Center manifold theorems are powerful tools in the analysis of the behavior of dynamical systems. For example, when the equation v´ = A(t)v has a (uniformly) partially hyperbolic behavior with no unstable directions, then under some mild additional assumptions all solutions of v´ = A(t)v + f(t, v) converge exponentially to the center manifold. Hence, the stability of the system is completely determined by the behavior on the center manifold. Therefore, one often considers a reduction to the center manifold. This has also the advantage of reducing the dimension of the system. Furthermore, since one often needs to approximate the center manifolds to sufficiently high order, it is also important to discuss their regularity. Our main goal is to establish the existence of smooth invariant center manifolds in the presence of nonuniformly partially hyperbolic behavior. The method of proof is inspired in the arguments of Chapter 6. In particular, the smoothness of the center manifolds is obtained with a single fixed point problem, instead of one for each additional derivative. We follow closely [15], now with arbitrary stable and unstable subspaces.

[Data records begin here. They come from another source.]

DFT results

When SrZnTe₂ (I4̄2d) is calculated with HSE06+D3, the theoretical VBM–CBM gap is 1.75 eV. We ran r²SCAN on the (110) surface of VMn2Fe (Fm-3m) and found that its specific surface energy is 2.04 J m⁻².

Computed values

Crystal; Case; Functional; Remark; Ionization energy [eV]
PtSSe; ultrathin sheet; HSE03; doubtful; 6.8
TiSSe; ultrathin sheet, on the lattice of SnSSe; PBE; doubtful; 6.0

DFT results

r²SCAN run on Na3In2GaO6 (C2/m, #12) finished: avg. Bader charge (Na) = 0.87 e, avg. Bader charge (In) = 1.88 e, avg. Bader charge (Ga) = 1.93 e, avg. Bader charge (O) = -1.38 e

We show in this chapter that for a nonautonomous differential equation (in the presence of a nonuniform exponential trichotomy; see Chapter 8), the (time) reversibility and equivariance of the associated semiflow descends respectively to the reversibility and equivariance in any center manifold. We note that time-reversal symmetries are among the fundamental symmetries in many “physical” systems, both in classical and quantum mechanics. This is due to the fact that many Hamiltonian systems are reversible (see [53] for many examples). In spite of the crucial differences between reversible and equivariant dynamical systems, the techniques that are useful in any of the two contexts usually carry over to the other one. This will be apparent along the exposition. We follow closely [14].

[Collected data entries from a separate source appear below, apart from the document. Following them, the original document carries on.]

Crystal, Space group, System, Method, Result
xenotime TbPO₄, -, 300 K, r2SCAN, phonon thermal conductivity in the a direction inside one 100 nm grain 8.1 W/(m·K); intragrain lattice thermal conductivity along b for a grain size of 100 nm 8.1 W/(m·K); intragrain lattice thermal conductivity along c for a grain size of 100 nm 9.8 W/(m·K)
Li1 N2 U1, I4₁/amd, 300 K, r2SCAN, cutoff frequency for 50% of the phonon heat transport in 100 nm grains 79 cm^-1; cutoff frequency for 90% of the phonon heat transport in 100 nm grains 328 cm^-1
Formula	Symmetry	Theory	Permittivity at 633 nm (ε1)	Permittivity at 633 nm (ε2)
NdAuSn intermetallic	No. 186	r²SCAN	11	38
BaSrPt intermetallic	No. 156	r2SCAN+rVV10	-3.3	7.0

Calculated properties

Compound & Space group & Functional & Remark & Energy of mixing from VH4O2Cl2 and VH4O2I2 in the C2/m structure [meV/atom] \\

We show in this chapter that any linear equation v´ = A(t)v, with A(t) in block form with blocks corresponding to the stable and center-unstable components, admits a strong nonuniform exponential dichotomy. While the extra exponentials in the notion of nonuniform exponential dichotomy substantially complicate the study of invariant manifolds in former chapters, we are able to obtain fairly general results at the expense of a careful control of the nonuniformity. In particular, we showed that if the equation v´ = A(t)v has a nonuniform exponential dichotomy with sufficiently small nonuniformity (when compared to the Lyapunov exponents), then with mild assumptions on the perturbation f there exist stable and unstable manifolds for the nonlinear equation v´ = A(t)v+f(t, v). We note that we do not need the nonuniformity to be zero, only sufficiently small. Therefore, it is important to estimate in quantitative terms how much a nonuniform exponential dichotomy can deviate from a uniform one. Fortunately, there exists a device, introduced by Lyapunov, that allows one to measure this deviation. It is the so-called notion of regularity (see Section 10.1 for the definition), introduced by Lyapunov in his doctoral thesis [57] (the expression is his own), which nowadays seems unfortunately apparently overlooked in the theory of differential equations. We emphasize that we only consider finite-dimensional spaces in this chapter. The infinite-dimensional case is considered in Chapter 11. The material in this chapter is based in [13], which in its turn is inspired in [1]. See [16] for a related study in the case of the discrete time.